The full op-ed is available here and below.
Washington’s Fixation On Your Credit Card Is Political, Not Personal
Cleveland Plain Dealer
August 6, 2023
WASHINGTON -- Millions of American households and small businesses rely on credit cards to make ends meet, pay for emergency expenses, and cover the cost of everyday purchases.
In addition to providing a convenient financial cushion, consumers also value the rewards they earn when using their credit cards, whether it comes in the form of cash back or points to use for travel or simply to buy office equipment.
As the nation contends with persistent inflation and other economic headwinds, the important role these financial tools play in our lives cannot be overstated. According to a recent report, nearly 25% of Ohioans say they’ve increased their credit card use recently. That’s why it is so puzzling that Washington politicians are seeking to “fix” a credit card system that isn’t broken.
The Biden administration has spent a lot of time this year talking about so-called “junk fees,” urging companies to eliminate or reduce those additional charges consumers are often required to pay when booking a hotel room, a flight, or purchasing tickets to the Taylor Swift concert last month in Cincinnati.
Nobody likes hidden costs, but credit card late fees, which the Administration has lumped into this broader political campaign, are the exact opposite of junk. As one of the most highly regulated industries in the world, banks are required by law to provide consumers with clear and conspicuous disclosures before they ever sign up for a credit card.
In fact, a majority of Americans believe credit card late fees are legitimate and an overwhelming 76% agree that “paying [your credit card minimum payment] on time is a personal responsibility I accept when I get a credit card.”
The White House should also consider the consequences of reducing late fees on the very people they claim to be helping. If these fees are reduced so low that they no longer deter cardholders from missing a payment, the impact is far worse than paying today’s late fee. Frequent missed payments can negatively impact one’s credit score – up to 100 points – such that they may struggle to get approved for another card, or for a car or home loan.
Importantly, under this proposal, all cardholders – even the vast majority (74%) of people who pay on time – will likely see costs increase and new credit card applicants may find it more difficult to get approved for new cards.
In a separate effort on Capitol Hill, a small, but vocal contingent of legislators, including the junior senator from Ohio, are championing the Credit Card Competition Act, a bill that more aptly could be called the Big Retailer Profit Act.
The proposal seeks to line the pockets of big retailers like Walmart, Target, and Amazon by shifting fees paid to cover the costs incurred by payment system providers and financial institutions to create, maintain, and secure the payment rails across the world, directly to these big box retailers.
This isn’t theoretical; in 2010, Washington passed similar legislation that shifted fees paid for debit cards, so we know the devastating impact that this proposal to do the same for credit cards would have on consumers: skyrocketing consumer costs and fraud.
In the years since the enactment of the debit card legislation, debit card fraud increased by 60%. And the “savings” promised to consumers by retailers in negotiating this legislation were never realized either.
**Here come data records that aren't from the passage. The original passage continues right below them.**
At the HSE level, trigonal VReP$_2$ in P$\bar{3}$m1 shows a computed band gap of 0.00 eV. At the HISS level, full-Heusler TiFe$_2$Sn shows a computed band gap of 2.18 eV.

compound; space group; case; functional; remark; result; experiment
EuAg5; P6/mmm; -1% biaxial strain in the (0001) plane; DFT (PBE); -; mean atomic volume 22 A^3/atom; unstrained EuAg5 (P6/mmm): volume 21.17 Å³/atom (diffraction)
In2TiMoO6; #123; -; DFT (PBE); -; mean atomic volume 12 A^3/atom; -
WVS3Te; P3m1; on the lattice of WMoS3Te; DFT-LDA; -; magnetic moment per atom 0.0 μB per atom; -
GaAlN2; P3m1; -; GW (G₀W₀@PBE); -; calculated electronic band gap 4.3 eV; -
Si; Ia-3; +2% biaxial strain in the (001) plane; SCC-DFTB (tight binding); without LO-TO splitting; highest-frequency Γ mode without LO–TO splitting 457 1/cm; unstrained Si (diamond, Fd-3m): highest zone-centre phonon 521 cm⁻¹ (Raman scattering)
MoGeSi; #11; +3% uniaxial strain parallel to [100]; DFT (PBEsol); -; calculated electronic band gap 0.0 eV; -
MnIn2TiO6; #187; fixed CoIn2TiO6 cell; DFT (PBEsol); -; "N(E) within ~0.2 eV of E_F 0.304 states/eV per atom; spin polarisation in the vicinity of the Fermi level 2.77 %; maximum atom-resolved spin moment 3.211 Bohr magnetons"; -
Ga2Al3NP4; #8; (100)-plane biaxial strain: -0.5%; DFT (PBEsol); doubtful; orientationally averaged effective hole mass (harmonic average) 0.308 m₀; -
Sr2ZrTiO6; #87; (110)-plane biaxial strain: +3%; DFT (PBE); -; "c lattice constant 8.401 Å; density 4.958 g/cm³; mean nearest-neighbour distance 2.146 Å; shortest bond length from Zr to its first coordination sphere 2.079 Å; distance from zirconium to the furthest atom in its first coordination sphere 2.148 Å; out-of-plane strain ε_⊥ for the (110) orientation -1.620 %"; -
nitinol; #129; (001)-plane biaxial strain: +3%; DFT (PBEsol); -; "unit cell dimension a 3.153 Å; c lattice constant 5.459 Å; density 6.519 g/cm³; mean nearest-neighbour distance 2.498 Å; shortest bond length from Ti to its first coordination sphere 2.498 Å; distance from titanium to the furthest atom in its first coordination sphere 3.153 Å"; unstrained TiNi (phase not stated): density 6.45 g/cm³ (near-equiatomic alloy)
WO3; Pm-3m; -3% uniaxial strain along [110]; DFT (PBEsol); -; "E(ε) − E(0) 9.168 meV atom⁻¹; uniaxial stress (tension positive) -6.918 GPa"; -
HfTiSi2O8; #119; -; SevenNet-0 (machine-learned potential); -; E_form -3.0 eV/atom; -
periclase (magnesium oxide); -; (001)-plane biaxial strain: +1%; CHGNet 0.3.0 (machine-learned potential); -; mean atomic volume 10 A^3/atom; unstrained MgO (Fm-3m): volume 9.33 Å³/atom (298 K, diffraction)
Ge2SeTe; -; two-dimensional (2D) nanosheet; PBE0@PBE; -; calculated electronic band gap 1.7 eV; -
Sr2AsH; #123; (001) in-plane biaxial strain of -3%, no out-of-plane cell relaxation; PET-OMAD-S (machine-learned potential); -; "E(ε) − E(0) 16.25 meV atom⁻¹; mean in-plane normal stress in the tension-positive convention -3.588 GPa"; -
kesterite-type copper zinc silicon selenide; -; -; DFT (PBEsol); -; "unit cell dimension a 5.528 Å; c lattice constant 10.92 Å; density 5.340 g/cm³; mean nearest-neighbour distance 2.352 Å"; Cu2ZnSiSe4 (orthorhombic wurtz-stannite, Pmn21): density 5.25 g/cm³ (calculated from X-ray cell)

Retailers have since pocketed more than $145 billion from debit card fee mandates, and just 1% of all merchants passed those savings to consumers.
In contrast, U.S. card rewards programs in 2020 returned roughly $50 billion to consumers of all income levels. This is because banks compete fiercely for consumers’ business, offering the most competitive rates and rewards programs in the world, while also providing the robust security and fraud prevention tools consumers expect and deserve.
Congress should reject this proposal to ensure American consumers have access to the best payment security, innovation, and most competitive rewards programs in the world, instead of picking winners and losers at the expense of the families and Main Street businesses they’re tasked with serving.
Credit cards have become an easy target for politicians armed with attractive, yet empty, talking points. The fact is there are nearly 500 million credit cards in America, held by nearly 200 million people. These proposals will cost cardholders more than the hypothetical savings that politicians are promising. It would be better for everyone if Washington stayed out of our wallets.
- CBA recently sent a letter to the U.S. Senate Subcommittee on Financial Institutions and Consumer Protection reiterating opposition to the Biden Administration’s ongoing “junk fee” campaign that misrepresents well-regulated bank fees, including credit card late fees.
- CBA also commissioned a poll in April which found that the majority of Americans appreciate the personal responsibility associated with on-time credit card payments and don’t believe these fees constitute “junk.” In addition, the Washington Post debunked several claims included in the CFPB’s proposal to lower credit card late fees, calling the agency’s calculation’s “fuzzy math.”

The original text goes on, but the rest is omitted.